Gaskin tells the tale on his private blog, Technology is Broken. Forced out by the fire, his in-laws asked Verizon to transfer their phone number to their temporary quarters. Answer: No can do. The highlight of the post comes when the in-laws are told that the best Verizon can do is to have their calls forwarded from their long-time number -- the one whose associated physical telephones were lying in charred ruins -- to their temporary phone. There would be one catch with Plan B, though, which Gaskin explains:
We can't do (the forwarding), said the Verizon reps; only you can do it. Get this: They were told to call from their old phone to request the forwarding service. Yes, the phone in a house that burned down. Yes, calling on phones that had turned into lumps of melted plastic with metal bits sticking out.
See what I mean about not grasping the finer points.

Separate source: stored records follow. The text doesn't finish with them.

Computed values

* Li$_2$SnO$_3$ (Cmmm), +2.4% axial strain in the [100] direction: PET-OMat-S (machine-learned potential) E$_{strained}$ − E$_{unstrained}$ 3.743 meV per atom, axial stress under uniaxial loading (tensile positive) 4.503 GPa
* antiperovskite La$_3$AlC: DFT (PBEsol) cell volume per atom 27.0 Å^3/atom
* BaSrO$_4$ (Cmmm), +1% (100) biaxial strain: r2SCAN+D4 static ε$_r$ 19.4
* In$_2$Ga$_3$P$_4$Sb (R3m), +1.6% (0001) biaxial strain: DFT (PBEsol) E$_{strained}$ − E$_{unstrained}$ 5.346 meV per atom, average in-plane stress (σ$_{xx}$ + σ$_{yy}$)/2 (tensile > 0) 2.190 GPa
* Ta$_2$PtCu$_3$ (R-3m): r2SCAN meta-GGA (remark: without LO-TO splitting) ω$_{max}$(Γ) 347 cm^-1
* Ca$_2$Co$_4$Si$_2$GeSb (Amm2): HSE06 hybrid DFT heat of formation -0.30 eV atom⁻¹
* HfTi$_2$Mg (P4/mmm): DFT-LDA heat of formation 0.14 eV atom⁻¹
* InB$_2$P$_2$Sb (P3m1): HSE06 hybrid DFT heat of formation 0.19 eV atom⁻¹
* PbSn$_2$ZnS$_4$ (Cm): r2SCAN meta-GGA heat of formation -0.61 eV atom⁻¹
* Sc$_4$In$_3$N$_7$ (R3m): DFT (PBEsol) heat of formation -1.09 eV atom⁻¹
* Li2PbSnS2Se2 (C2): TPSS cell volume per atom 24.0 Å^3/atom
* Tl$_2$PbI$_4$ (C2/m): r2SCAN+rVV10 computed energy band gap 2.38 eV
* NaMoIn$_2$F$_6$ (Fm-3m): optB86b-vdW magnetic moment per atom 0.30 Bohr magnetons per atom
* Ca$_5$VO$_6$ (C2/m), -2% axial strain in the [010] direction: DFT (PBEsol) (remark: not the ground state) magnetic moment per atom 0.25 Bohr magnetons per atom
* VWRhPt (Pmmm): rev-vdW-DF2 average DOS within approximately ±0.2 eV of the Fermi level 0.565 states/eV per atom, mean Fermi speed 5.710 10⁵ m/s
* WSSe (R3m), +0.5% (0001) biaxial strain: r2SCAN+D3(BJ) cell volume per atom 19.3 Å^3/atom
* NiAg$_2$Zn$_3$ (P4/mmm): SevenNet-0 (machine-learned potential) heat of formation -0.14 eV atom⁻¹
* CaAu$_2$AgZn$_2$ (P-3m1), -3% (0001) biaxial strain: DFT (PBEsol) lowest Γ-point phonon frequency excluding acoustic modes (imaginary reported as negative) 63.37 cm^-1
* Zr$_2$SnSe$_3$Te$_3$ (P3m1): DFT-LDA cell volume per atom 27.1 Å^3/atom
* Mo$_2$N (P-31m): DFT (PBEsol) heat of formation -0.42 eV atom⁻¹ [experiment: Mo2N (phase not stated): formation enthalpy = -19.5 kcal/mol (298.15 K, combustion calorimetry)]
* Sc9HfZr2 (Immm): optB88-vdW computed energy band gap 0.00 eV
* AlInN2 (P-4m2), +3% uniaxial strain along [100]: PBEsol+D4 lowest Γ-point phonon frequency excluding acoustic modes (imaginary reported as negative) 206.1 cm^-1
* GeSbSe$_3$ (R-3): r2SCAN+D3(BJ) hole effective mass (harmonic mean over directions) 0.391 m_e, isotropic shear modulus μ (Hill approximation) 15.47 GPa, Hill-averaged Young's modulus 39.32 GPa, elastic tensor component C$_{11}$ 79.19 GPa, elastic tensor component C$_{12}$ 28.44 GPa
* AlIn$_3$Ga$_2$As$_2$P$_4$ (C2): PET-OMAD-S (machine-learned potential) cell volume per atom 23.5 Å^3/atom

(Update: Coincidentally, Verizon recently commissioned a survey that found 83 percent of consumers intend to keep their landlines indefinitely, whether or not they have a cell phone, and whether or not that cell phone has been melted into an unidentifiable lump of plastic in a house fire. "Ninety-four percent of the respondents cited reliability and 91 percent cited safety as the key factors for retaining landline service," according to Verizon. It was not clear how many, if any, cited number portability.)
(Update 2: You think the in-laws with the fried phone had problems with Verizon? You think you have had problems with Verizon? Tell it to Dr. Herman I. Libshitz of the West Philadelphia Libshitzs. Now Dr. Libshitz, he's had trouble with Verizon ... and all because he won't change the spelling of his name.)